- WHAT YOU SHOULD DO
Where a line of the entries below includes the string "atomic", count it. Give only the resulting number.

[Dataset items]

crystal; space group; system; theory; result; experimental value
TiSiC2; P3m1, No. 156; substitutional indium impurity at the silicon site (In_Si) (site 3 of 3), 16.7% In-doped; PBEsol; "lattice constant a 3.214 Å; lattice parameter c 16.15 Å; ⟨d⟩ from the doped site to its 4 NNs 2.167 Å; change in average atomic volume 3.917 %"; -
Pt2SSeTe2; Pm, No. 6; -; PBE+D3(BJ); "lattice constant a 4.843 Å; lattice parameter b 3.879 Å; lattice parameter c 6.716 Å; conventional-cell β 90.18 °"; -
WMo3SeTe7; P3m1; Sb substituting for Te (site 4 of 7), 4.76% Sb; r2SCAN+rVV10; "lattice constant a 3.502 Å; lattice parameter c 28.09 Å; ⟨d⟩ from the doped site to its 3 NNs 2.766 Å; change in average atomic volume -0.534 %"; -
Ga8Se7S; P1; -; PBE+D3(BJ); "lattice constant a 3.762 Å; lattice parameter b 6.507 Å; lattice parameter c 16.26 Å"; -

- RESPONSE FOR THIS EXERCISE
2